- [Exercise instructions] What lines below include the word "replaced"? Copy each one.

- [Information shown]
Relaxed structures: Si2N2O

In Si2N2O, every Si atom was replaced by Ti or Ge. Each began in the structure of Si2N2O, and the atoms and the lattice relaxed within its symmetry.

Si2N2O (Cmc21), relaxed in GAM (VASP):
{"group": "Cmc2_1", "cell": {"a": 8.882, "b": 5.503, "c": 4.868}, "sites": [["N", "8b", 0.2207, 0.1229, 0.8427], ["O", "4a", 0, 0.2067, 0.4536], ["Si", "8b", 0.1777, 0.15, 0.5]]}

Ti2N2O (Cmc21), relaxed in GAM (VASP):
{"group": "Cmc2_1", "cell": {"a": 10.065, "b": 6.067, "c": 5.46}, "sites": [["N", "8b", 0.226, 0.1131, 0.8359], ["O", "4a", 0, 0.1952, 0.4678], ["Ti", "8b", 0.1785, 0.1535, 0.4996]]}

Ti2N2O (Cmc21), relaxed in LDA (GPAW):
{"group": "Cmc2_1", "cell": {"a": 9.947, "b": 5.923, "c": 5.393}, "sites": [["N", "8b", 0.2277, 0.1074, 0.834], ["O", "4a", 0, 0.1962, 0.4698], ["Ti", "8b", 0.1785, 0.158, 0.5006]]}

Ge2N2O (Cmc21), relaxed in GAM (VASP):
{"group": "Cmc2_1", "cell": {"a": 9.418, "b": 5.835, "c": 5.181}, "sites": [["Ge", "8b", 0.1763, 0.153, 0.5044], ["N", "8b", 0.2122, 0.1261, 0.8506], ["O", "4a", 0, 0.2345, 0.4291]]}

Relaxed structures: TaNbWP3

In TaNbWP3, one Ta atom in 4 was replaced by V or Pb. All runs used one cell of 24 atoms, in which the atoms and the lattice relaxed.

V substituting for Ta in TaNbWP3 (P3m1), 1 in 4, relaxed in PBE (GPAW):
{"group": "P3m1", "cell": {"a": 6.571, "c": 9.834}, "sites": [["Nb", "1c", "2/3", "1/3", 0.1633], ["Nb", "3d", 0.1669, 0.3339, 0.1654], ["P", "1a", 0, 0, 0.3339], ["P", "1a", 0, 0, 0.6725], ["P", "1a", 0, 0, 0.9935], ["P", "3d", 0.0011, 0.5005, 0.9946], ["P", "3d", 0.5035, 0.007, 0.6689], ["P", "3d", 0.5035, 0.0071, 0.3362], ["Ta", "3d", 0.1669, 0.3339, 0.5028], ["V", "1c", "2/3", "1/3", 0.5033], ["W", "1c", "2/3", "1/3", 0.8334], ["W", "3d", 0.1685, 0.337, 0.832]]}

Pb substituting for Ta in TaNbWP3 (P3m1), 1 in 4, relaxed in PBE (GPAW):
{"group": "P3m1", "cell": {"a": 6.655, "c": 10.053}, "sites": [["Nb", "1c", "2/3", "1/3", 0.1626], ["Nb", "3d", 0.1659, 0.3317, 0.1596], ["P", "1a", 0, 0, 0.3381], ["P", "1a", 0, 0, 0.6728], ["P", "1a", 0, 0, 0.9928], ["P", "3d", 0.0001, 0.5001, 0.9957], ["P", "3d", 0.0073, 0.5036, 0.6852], ["P", "3d", 0.0205, 0.5103, 0.3195], ["Pb", "1c", "2/3", "1/3", 0.4895], ["Ta", "3d", 0.1685, 0.3371, 0.5043], ["W", "1c", "2/3", "1/3", 0.8374], ["W", "3d", 0.1672, 0.3344, 0.838]]}

Relaxed point defects in LaMnAsO5 (P-1)

Each is one defect in a periodic cell, named by the atoms that it adds and removes. Nearby atoms may have rearranged, and its site needn't be the most stable one. Unless it was free, the lattice is the bulk crystal's, which may come from another functional.

One O vacancy (As16La16Mn16O79), relaxed in r2SCAN:
127
Lattice="8.0335 2.9425 -6.7988 14.8992 -6.3237 -19.5769 3.0473 8.5564 -18.5276" pbc="T T T"
O 21.948 5.688 -39.947
O 24.53 2.23 -38.349
La 23.137 4.166 -38.281
O 20.742 5.035 -37.213
Mn 21.004 1.961 -36.928
As 20.174 6.364 -36.358
O 22.556 2.991 -36.068
O 17.459 3.008 -35.56
O 22.048 1.41 -33.964
As 17.44 3.109 -33.802
O 16.623 1.58 -33.477
O 19.146 2.793 -33.384
Mn 16.731 6.939 -33.413
La 20.541 1.291 -31.981
La 14.261 5.009 -32.004
O 15.841 6.679 -31.507
O 17.656 1.769 -30.679
O 18.219 4.564 -30.677
Mn 17.563 6.545 -30.6
Mn 18.162 -0.507 -30.54
O 15.659 3.541 -30.503
As 17.285 3.287 -30.053
O 12.862 4.901 -29.988
O 19.941 0.242 -29.74
O 14.025 7.645 -29.222
O 17.465 3.309 -28.37
As 20.094 0.152 -28.053
O 12.446 3.287 -27.896
O 19.165 -1.195 -27.597
As 14.792 -0.087 -27.602
As 14.168 7.588 -27.532
O 16.463 -0.108 -27.285
O 19.621 1.601 -27.321
O 13.223 6.257 -27.064
Mn 13.983 4.323 -27.031
O 14.229 1.261 -26.756
O 10.508 7.32 -26.759
O 13.718 9.046 -26.828
La 16.857 2.169 -26.141
O 15.682 4.218 -26.098
La 11.917 2.06 -25.764
O 10.402 3.933 -25.696
O 19.024 -3.491 -25.617
La 10.944 9.615 -25.629
La 17.625 -1.574 -25.541
O 13.093 3.959 -25.15
La 11.665 5.835 -25.056
Mn 20.728 -3.385 -24.624
O 15.248 -0.728 -24.556
O 18.221 0.714 -24.514
Mn 15.423 -3.753 -24.268
O 14.343 6.451 -24.341
Mn 14.777 4.149 -24.158
O 15.4 2.063 -24.127
O 12.258 8.106 -24.08
O 12.982 0.611 -24.016
O 9.244 6.642 -24.035
As 14.655 0.593 -23.705
O 9.5 9.436 -23.619
O 16.959 -2.747 -23.375
As 8.718 7.998 -23.182
O 11.06 4.638 -22.91
O 14.893 0.475 -22.029
As 17.223 -2.871 -21.704
O 8.979 7.863 -21.516
O 16.472 -4.32 -21.251
Mn 16.421 1.533 -21.178
As 11.328 4.528 -21.235
O 16.669 -1.514 -20.866
O 13.002 4.527 -20.932
O 13.7 -2.981 -20.825
O 10.591 3.06 -20.801
Mn 11.225 0.988 -20.741
Mn 10.506 8.976 -20.662
O 10.744 5.852 -20.379
O 7.77 4.422 -20.313
Mn 5.263 8.509 -20.202
La 14.309 -0.711 -19.851
O 12.899 1.199 -19.757
O 15.557 1.171 -19.297
La 8.375 6.723 -19.346
La 15.013 -4.482 -19.182
La 14.149 3.076 -19.199
O 6.96 8.631 -19.244
O 10.321 0.914 -18.81
La 9.154 2.978 -18.772
O 4.389 8.369 -18.262
O 11.766 3.886 -18.154
O 12.287 -3.857 -18.144
O 15.448 -2.17 -18.103
Mn 12.023 0.876 -17.872
O 12.755 -1.071 -17.789
O 9.524 5.239 -17.609
As 11.842 -2.438 -17.365
As 11.197 5.227 -17.301
O 6.797 6.312 -17.323
O 13.577 1.908 -17.017
As 5.864 4.978 -16.845
O 8.538 1.91 -16.572
O 12.075 -2.599 -15.682
O 6.004 4.93 -15.158
O 13.022 0.356 -14.914
As 8.668 1.87 -14.884
O 7.699 0.558 -14.409
O 10.296 1.644 -14.433
Mn 7.786 5.654 -14.345
O 8.248 3.349 -14.195
O 10.099 -1.492 -13.454
La 5.342 3.875 -12.969
La 11.606 0.186 -12.857
O 4.174 5.903 -12.906
O 6.858 5.559 -12.432
O 8.809 0.744 -11.685
Mn 9.185 -1.579 -11.495
O 6.72 2.409 -11.425
O 9.291 3.545 -11.447
As 8.355 2.209 -10.982
O 3.91 3.742 -10.948
O 8.493 2.146 -9.295
O 3.432 2.16 -8.831
As 5.792 -1.149 -8.546
Mn 4.988 3.172 -7.94
O 5.254 0.2 -7.704
O 6.693 3.082 -7.02
La 2.834 1.001 -6.652
O 1.439 2.919 -6.555
O 3.995 -0.497 -4.96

- [Result for this task]
In Si2N2O, every Si atom was replaced by Ti or Ge. Each began in the structure of Si2N2O, and the atoms and the lattice relaxed within its symmetry.
In TaNbWP3, one Ta atom in 4 was replaced by V or Pb. All runs used one cell of 24 atoms, in which the atoms and the lattice relaxed.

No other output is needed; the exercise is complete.